The Shepherd's Calendar has been such a boon and a joy this year, when so many of us have been cooped up fretfully at home. It's been a lesson in the wonder of local treasures.
Clare's editor may have felt the same need for tranquility, for he cut a lot of the beginning of September, perhaps because it's about a whole variety of dishonest acts. My guess is that it didn't fit in with the idea of the harmonious country village he thought was going to be popular with the reading public.
But there are thieves everywhere.
'Old Goody'...
...from young chickens drives away
The circling kite that round them flies
Waiting the chance to steal the prize
Hogs try through gates the street to gain
& steal into the fields of grain
From night's full prison comes the duck
Waddling eager through the muck
Squeezing through the orchard pales
Where morning's bounty rarely fails
Eager gobbling as they pass
Dewworms through the padded grass
Where blushing apples round and red
Load down the boughs and pat the head
Of longing maid that hither goes
To hang on lines the drying clothes
Who views them oft with tempted eye
& steals one as she passes bye.
What a fool Clare's editor was to cut those lines. Why, it describes almost literally a paradise.
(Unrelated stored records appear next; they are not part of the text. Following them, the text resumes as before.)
First-principles data

hybrid DFT (HSE06) predicts that Cd substituting for In (site 2 of 4) in AuInSn [Cm] (1 in 12) has a density of states within about 0.4 eV of the Fermi level of 0.325 states/eV per atom. DFT (PBEsol) predicts that a Cd-on-Cu substitution (Cd_Cu) in Pt7Cu [Fm-3m, cubic] (1/4 substitution) has a density of states within about 0.4 eV of the Fermi level of 1.104 states/eV per atom. DFT (PBEsol) predicts that a neutral Fe antisite on the Ti site (Fe_Ti) in Ti3FeAl3Si2 [P31m, trigonal] (27-site supercell) has a density of states within about 0.4 eV of the Fermi level of 0.667 states/eV per atom, a spin polarisation near the Fermi level of -10.81 % and a largest spin moment on one atom of 1.845 μB. SOGGA11 predicts that a Be-on-Mn substitution (Be_Mn) in MnFe2Si [Fm-3m, cubic] (1/8 substitution) has a density of states within about 0.4 eV of the Fermi level of 0.831 states/eV per atom, a spin polarisation near the Fermi level of 70.07 %, a net spin moment of the cell of 19 μB and a largest spin moment on one atom of 2.502 μB. MS-PBEl predicts that Sc2V2Ge2N [I4/mmm, tetragonal] has a density of states within about 0.4 eV of the Fermi level of 0.757 states/eV per atom. DFT (r2SCAN) gives a neutral missing Ru atom (V_Ru) (14-fold site) in Ru3GeSi2 [P4/mmm, tetragonal] (24-site supercell) a density of states within about 0.4 eV of the Fermi level of 0.259 states/eV per atom. DFT (r2SCAN) predicts that a neutral missing Si atom (Va_Si) in TaVSi2As2 [P4mm, tetragonal] (24-site supercell) has a density of states within about 0.4 eV of the Fermi level of 0.362 states/eV per atom. optPBE-vdW gives Heusler TiCu2Al a density of states within about 0.4 eV of the Fermi level of 0.464 states/eV per atom. optB88-vdW predicts that Sc6Al2N [Fm-3m, cubic] has a density of states within about 0.4 eV of the Fermi level of 0.852 states/eV per atom. DFT-LDA predicts that Ni2HfGe2 [P4/nmm, tetragonal] has a density of states within about 0.4 eV of the Fermi level of 0.468 states/eV per atom. r2SCAN+rVV10 predicts that a Cd-on-Bi substitution (Cd_Bi) (8-fold site) in MgLa3Bi5 [P63/mcm, hexagonal] (1/20 substitution) has a density of states within about 0.4 eV of the Fermi level of 0.514 states/eV per atom. DFT (r2SCAN) predicts that a neutral C vacancy (site 1 of 2) in Zr4C3P [P63/mmc] (48-atom cell) has a density of states within about 0.4 eV of the Fermi level of 0.236 states/eV per atom. MN15-L predicts that a neutral Cr antisite on the Ga site (Cr_Ga) in NbCr4Ga [F-43m, cubic] (24-site supercell) has a density of states within about 0.4 eV of the Fermi level of 0.712 states/eV per atom, a spin polarisation near the Fermi level of 13.81 %, a net spin moment of the cell of 1.696 μB and a largest spin moment on one atom of 3.289 μB. HSE03 gives HfTa2NbC4 [R3m] a density of states within about 0.4 eV of the Fermi level of 0.260 states/eV per atom. DFT (PBEsol) predicts that Sn substituting for Ga in L12 Fe3Ga [Pm-3m] (1 in 8) has a density of states within about 0.4 eV of the Fermi level of 0.646 states/eV per atom, a spin polarisation near the Fermi level of -23.26 %, a net spin moment of the cell of 55.01 μB and a largest spin moment on one atom of 2.364 μB. r2SCAN+rVV10 predicts that a Ru-on-Co substitution (Ru_Co) (next to 8 Co and 4 Fe) in FeCo2Ni2 [I4mm, tetragonal] (1/18 substitution) has a density of states within about 0.4 eV of the Fermi level of 0.861 states/eV per atom, a spin polarisation near the Fermi level of -64.76 %, a net spin moment of the cell of 69.89 μB and a largest spin moment on one atom of 2.950 μB. hybrid DFT (HSE06) predicts that a neutral Zn interstitial in Y3Zn [P4/mmm] (32-atom cell) has a density of states within about 0.4 eV of the Fermi level of 0.945 states/eV per atom. hybrid DFT (HSE06) predicts that hexagonal close-packed aluminum has a density of states within about 0.4 eV of the Fermi level of 0.394 states/eV per atom. DFT (r2SCAN) predicts that a Pb-on-Mg substitution (Pb_Mg) in antiperovskite MgCo3C [Pm-3m, cubic] (1/8 substitution) (remark: doubtful) has a density of states within about 0.4 eV of the Fermi level of 0.795 states/eV per atom and a net spin moment of the cell of 22.8 μB. DFT (PBEsol) gives LaCoIn5 [P4/mmm, tetragonal] a density of states within about 0.4 eV of the Fermi level of 0.475 states/eV per atom. AM05 predicts that a neutral O interstitial in Ru4Rh5 [I4/mmm] (27-atom cell) has a density of states within about 0.4 eV of the Fermi level of 0.953 states/eV per atom. hybrid DFT (HSE06) predicts that Pt substituting for Pd (site 1 of 3) in Sr2Pd4InAs3 [C222] (1 in 12) has a density of states within about 0.4 eV of the Fermi level of 0.429 states/eV per atom. vdW-DF gives Ni3MoAl2B4 [Cm] a density of states within about 0.4 eV of the Fermi level of 0.326 states/eV per atom. DFT-LDA gives Ta2Mo3 [P4/mmm, tetragonal] a density of states within about 0.4 eV of the Fermi level of 0.622 states/eV per atom.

Crystal & Space group & Case & expt. & Functional & Remark & Result \\
\hline
ordered Ga0.5Al0.5N & Cm, monoclinic & neutral gallium-on-aluminum antisite defect (site 3 of 3), 48-atom cell, from the pure elements & - & MACE-MPA-0 (machine-learned potential) & - & formation energy 1.8 eV \\
Co2CrSi Heusler alloy & - & - & - & BLYP & - & DOS near EF (about ±0.2 eV) 0.547 states/eV per atom; avg. Fermi velocity vF 2.012 10⁵ m/s; spin polarization near EF 99.35 %; max. atomic spin moment ms 2.021 Bohr magnetons \\
rutile chromium dioxide(001) surface & - & 7.2 Å film & - & PBEsol & - & DOS near EF (about ±0.2 eV) 0.167 states/eV per atom; spin polarization near EF 83.05 %; max. atomic spin moment ms 2.609 Bohr magnetons \\
HfCoNiSi2 & I-4m2, tetragonal & - & - & PBE & - & bulk modulus 177 GPa \\
ordered Sb2Se1.5S1.5 & Pmn2_1, orthorhombic & ultrathin sheet, 1 layer & - & PBE+D3(BJ) & doubtful & EA 4.3 eV \\
NiZnInSb & P3m1 & - & - & PBE & - & a-axis lattice constant 4.242 Å; lattice parameter c 5.082 Å; mass per unit volume 7.560 g/cm³; mean NN distance 2.601 Å; minimum atomic pair distance r_min 2.536 Å \\
ordered Mg0.5Hg0.5Te & R3m, rhombohedral & neutral mercury self-interstitial, 28-atom cell & - & HSE06@PBE & - & calculated largest energy gap near the Fermi level 0.927 eV; calculated energy separation between the highest filled and lowest empty states 0.927 eV \\
Li2Mg & Cmcm, orthorhombic & magnesium-site tin, 1 in 12 & - & PBE+D3(BJ) & - & DOS near EF (about ±0.4 eV) 0.445 states/eV per atom \\
La2AlGaO6 & C2/m, monoclinic & - & - & PBEsol & - & mass per unit volume 6.953 g/cm³; mean NN distance 2.009 Å; a-axis lattice constant 9.371 Å; lattice parameter b 5.404 Å; lattice parameter c 5.450 Å; conventional unit-cell parameter β 125.5 ° \\
TiNbCN & P-6m2 & neutral Nb vacancy (next to 5 C), 36-atom cell, from the pure elements & - & r²SCAN & - & formation energy 4.6 eV \\
FePd3 & Pmmm, orthorhombic & - & - & EAM (force field) & - & atomic volume 14 A^3/atom \\
Ta2NbN3 & P-6, hexagonal & - & - & rev-vdW-DF2 & - & formation energy -1.4 eV atom⁻¹ \\
GeSSe & P3m1, trigonal & ultrathin sheet, 1 layer & - & HSEsol & doubtful & ionisation energy 6.1 eV \\
TiVSi4 & F222, orthorhombic & - & - & PBEsol & - & atomic volume 13 A^3/atom \\
GeSc2Te4 & I-4m2 & - & - & PBE & doubtful: it includes the strain energy of another functional's geometry & formation energy -0.8 eV atom⁻¹ \\
Ge4Si3C & R3m & neutral Si-on-C antisite, 32-atom cell & - & PBEsol & - & DOS near EF (about ±0.4 eV) 0.123 states/eV per atom \\
calcite (calcium carbonate) & - & carbon-site aluminum, 16.7% Al & - & PBEsol & - & total spin magnetic moment of the cell 1 Bohr magnetons; max. atomic spin moment ms 0.088 Bohr magnetons \\
Na3BiO4 & P2/c, monoclinic & sodium-site silver (site 3 of 3), 1 in 12 & - & r²SCAN & - & total spin magnetic moment of the cell 0.040 Bohr magnetons; max. atomic spin moment ms 0.019 Bohr magnetons \\
AuGaAl & - & (110) film, about 11 Å thick, with Mg for the outermost Al & - & WC & - & calculated energy band gap 0.0 eV \\
HfTiSiGe & Pm, monoclinic & - & - & PBEsol & - & a-axis lattice constant 5.170 Å; lattice parameter b 3.677 Å; lattice parameter c 7.273 Å; mass per unit volume 8.391 g/cm³; mean NN distance 2.545 Å; conventional unit-cell parameter β 110.6 ° \\
Mg6S5Se & P3m1 & Sb substituting for Se, 1 in 4 & - & LDA & - & energy of substitution 3.4 eV \\
Ga8As7S & Cm, monoclinic & close pair & - & PBE+D3 & - & calculated energy separation between the highest filled and lowest empty states 0.091 eV \\
Pd4Se & P-42_1c, tetragonal & - & - & r²SCAN & - & atomic volume 16 A^3/atom \\
Sn2Ge2C(010) surface & Cm, monoclinic & 5.9 Å film & - & PBEsol+D3(BJ) & - & EA 4.0 eV \\
Cd3SSeTe(100) surface & Imm2, orthorhombic & 6.6 Å film & - & r²SCAN & doubtful: it includes the strain energy of another functional's geometry & surface energy 0.4 J m-2 \\
α-sodium disulfide(10-10) surface & P-62m, hexagonal & 4.4 Å film & - & optB88-vdW & - & ionisation energy 3.5 eV \\
aluminum arsenide (AlAs) & - & (10-10) thin film, about 14 Å thick & - & HSE06@PBE & - & calculated energy band gap 2.1 eV \\
PtCu5(100) surface & C2/m, monoclinic & 15.7 Å film & - & r²SCAN & - & surface energy 1.7 J m-2 \\
TaAsP & C2/m, monoclinic & neutral phosphorus-on-arsenic antisite defect, 36-atom cell & - & PBEsol & - & DOS near EF (about ±0.4 eV) 0.136 states/eV per atom \\
FeCoB(010) surface & Pbcm, orthorhombic & 5.0 Å film & - & PBE & - & surface energy 3.1 J m-2 \\
Cu2O & Pn-3m & (111) surface, 9.7 Å film & ionisation energy = 5.78 eV ((111) face, 90 K, 6 eV laser photoemission) & PBEsol & - & ionisation energy 4.9 eV \\
cobalt (Co) & Fm-3m, cubic & neutral monovacancy, 27-atom cell & - & LDA & - & DOS near EF (about ±0.4 eV) 1.299 states/eV per atom; spin polarization near EF -45.36 %; total spin magnetic moment of the cell 41.16 Bohr magnetons; max. atomic spin moment ms 1.639 Bohr magnetons \\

* Pd3RuPt2Si3 in Amm2, orthorhombic: vdW-DF-C09 calculated energy gap 0.00 eV
* ilmenite NaBiO3 in R-3, (11-20) surface, 8.4 Å film: r²SCAN ionisation energy 7.19 eV
* (100) WMo2 surface in Fmmm, orthorhombic, 4.7 Å film: WC (remark: doubtful: it includes the strain energy of another functional's geometry) surface energy per unit area 4.07 J/m2
* (110) chalcopyrite CdGeAs2 surface in I-42d, tetragonal, 4.3 Å film: PW91 (remark: doubtful: it includes the strain energy of another functional's geometry) surface energy per unit area 0.45 J/m2
* (001) B1 CdO surface, 11.8 Å film: PBEsol surface energy per unit area 0.68 J/m2 [experimental value: CdO (Fm-3m): mean surface energy 0.5 J/m² (rough surface enthalpy from heat of dissolution of powder, heat of solution calorimetry)]
* zinc-blende TiC in F-43m, (110) surface, 8.3 Å film: HSE06 (remark: doubtful: the step to a band edge, which was taken from another method's bands, may not hold here) calculated lowest direct band-gap energy E_dir 0.908 eV
* ZrNiSn in I-4m2, tetragonal, Al_Sn, under -1% of biaxial strain in the (001) plane, 1 in 8: PBEsol calculated max. energy gap near EF 0.528 eV, calculated HOMO-LUMO gap 0.000 eV [experimental value: undoped ZrNiSn (half-Heusler, F-43m): band gap 0.5 eV (single crystal, angle-resolved photoemission spectroscopy)]
* (10-10) hcp Cd surface, 10.2 Å film: r2SCAN+rVV10 WF 4.28 eV [experimental value: Cd (P63/mmc): work function 4.04 eV (approximate, photoelectric threshold)]
* Fe3C, (100) slab, about 8 Å thick, with Co for the outermost Fe: PBE average DOS within approximately ±0.2 eV of the Fermi level 0.896 states/eV per atom, spin polarization around the Fermi energy -37.86 %, maximum atom-resolved spin moment 2.631 Bohr magnetons
* (11-20) ordered CdSe0.5Te0.5 surface in R3m, rhombohedral, 4.5 Å film: HSE06@PBE calculated lowest direct band-gap energy E_dir 2.654 eV
* HfTiSe2Te2 in Pm, monoclinic, two-dimensional structure, 2 layers: r2SCAN+rVV10 average DOS within approximately ±0.2 eV of the Fermi level 0.267 states/eV per atom
* InAl2P3 in P3m1, sheet, 1 layer: PET-OMat-S (machine-learned potential) (remark: doubtful: it includes the strain energy of another functional's geometry) ΔHf 0.13 eV per atom
* (100) Ba5P4 surface in Pnma, orthorhombic, 8.3 Å film: PBEsol mean nearest-neighbour distance 2.917 angstrom, film thickness (nucleus to nucleus) 6.492 angstrom, shortest interatomic distance 2.254 angstrom
* LaScBiAlO6 in R3: PBE polycrystalline shear modulus in the Voigt-Reuss-Hill approximation 51.92 GPa, polycrystalline Young's modulus (Hill) 136.8 GPa, Γ-point frequency of the computational cell's topmost phonon branch 594.9 cm⁻¹, enthalpy of mixing ΔH_mix from the R-3 end members La2BiAlO6 and Sc2BiAlO6 21.85 meV per atom, isotropic Poisson ratio (VRH) 0.317, longitudinal wave speed cL in a polycrystal 5.503 km s⁻¹
* Ti2NbVO8 in C222, orthorhombic: PBE (remark: doubtful: it includes the strain energy of another functional's geometry) enthalpy of mixing ΔH_mix from the P21 end members TiVO4 and TiNbO4 -40.31 meV per atom
* (100) Sr2ZrTiO6 surface in I4/m, tetragonal, 8.5 Å film: PBE mean nearest-neighbour distance 2.060 angstrom, film thickness (nucleus to nucleus) 7.729 angstrom, shortest interatomic distance 1.769 angstrom
* In2NAs in R3m, rhombohedral, Sn_In (3-fold site), 7.14% Sn: PBEsol cell length a 3.878 angstrom, c 19.73 angstrom, average nearest-neighbor distance at the 3-coordinate dopant site 2.359 angstrom, atomic volume change ΔΩ/Ω0 0.657 %
* ZnSnO3 in Ibam, orthorhombic: PBE ρ 4.336 g cm⁻³, mean nearest-neighbour distance 1.970 angstrom, cell length a 10.44 angstrom, unit cell dimension b 11.35 angstrom, c 5.998 angstrom, mean Sn–neighbor distance (4 nearest neighbors) 1.962 angstrom
* Hg2Zn8SeS5Te4 in R3m, rhombohedral: PBEsol (remark: doubtful: the cell and its end members may not have kept one structure) enthalpy of mixing ΔH_mix from the R3m end members HgZn4Se3Te2 and HgZn4S3Te2 2.557 meV per atom
* RhSb2Se8 in P-1, triclinic: PBE ΔHf -0.12 eV per atom
* Mg3Se2S in Cmc21, orthorhombic: MACE-MPA-0 (machine-learned potential) polycrystalline shear modulus in the Voigt-Reuss-Hill approximation 17.20 GPa, polycrystalline Young's modulus (Hill) 46.14 GPa, Γ-point frequency of the computational cell's topmost phonon branch 311.6 cm⁻¹, isotropic Poisson ratio (VRH) 0.341, longitudinal wave speed cL in a polycrystal 5.037 km s⁻¹, transverse elastic wave velocity in the polycrystal 2.473 km s⁻¹
* Ba3SrZr4O12 in Pm: rigid-ion Morse (force field) (remark: doubtful) polycrystalline shear modulus in the Voigt-Reuss-Hill approximation 102.9 GPa, polycrystalline Young's modulus (Hill) 259.5 GPa, Γ-point frequency of the computational cell's topmost phonon branch 942.7 cm⁻¹, enthalpy of mixing ΔH_mix from the Pnma end members SrZrO3 and BaZrO3 5.554 meV per atom, isotropic Poisson ratio (VRH) 0.261, longitudinal wave speed cL in a polycrystal 7.293 km s⁻¹
* (010) PtNiGeSi surface in P21/m, monoclinic, 3.6 Å film: r²SCAN surface energy per unit area 1.14 J/m2
* InAs in Imm2, orthorhombic, In_As^0, under +2.25% of biaxial strain in the (110) plane, 32-atom cell, As-rich: r2SCAN+rVV10 (remark: doubtful) energy of formation 2.60 eV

Or a new Garden of Eden, anyway.
I mean, what could be more thought-provoking on the subject of religious morality than that?
Oh. I see.
Ah well.
Word To Use Today: dewworm. There aren't very many English words with a double w, so we must value carefully all we have. A dewworm is a common earthworm: so much lovelier a name, isn't it, than earthworm, and for such important and useful little animals, too.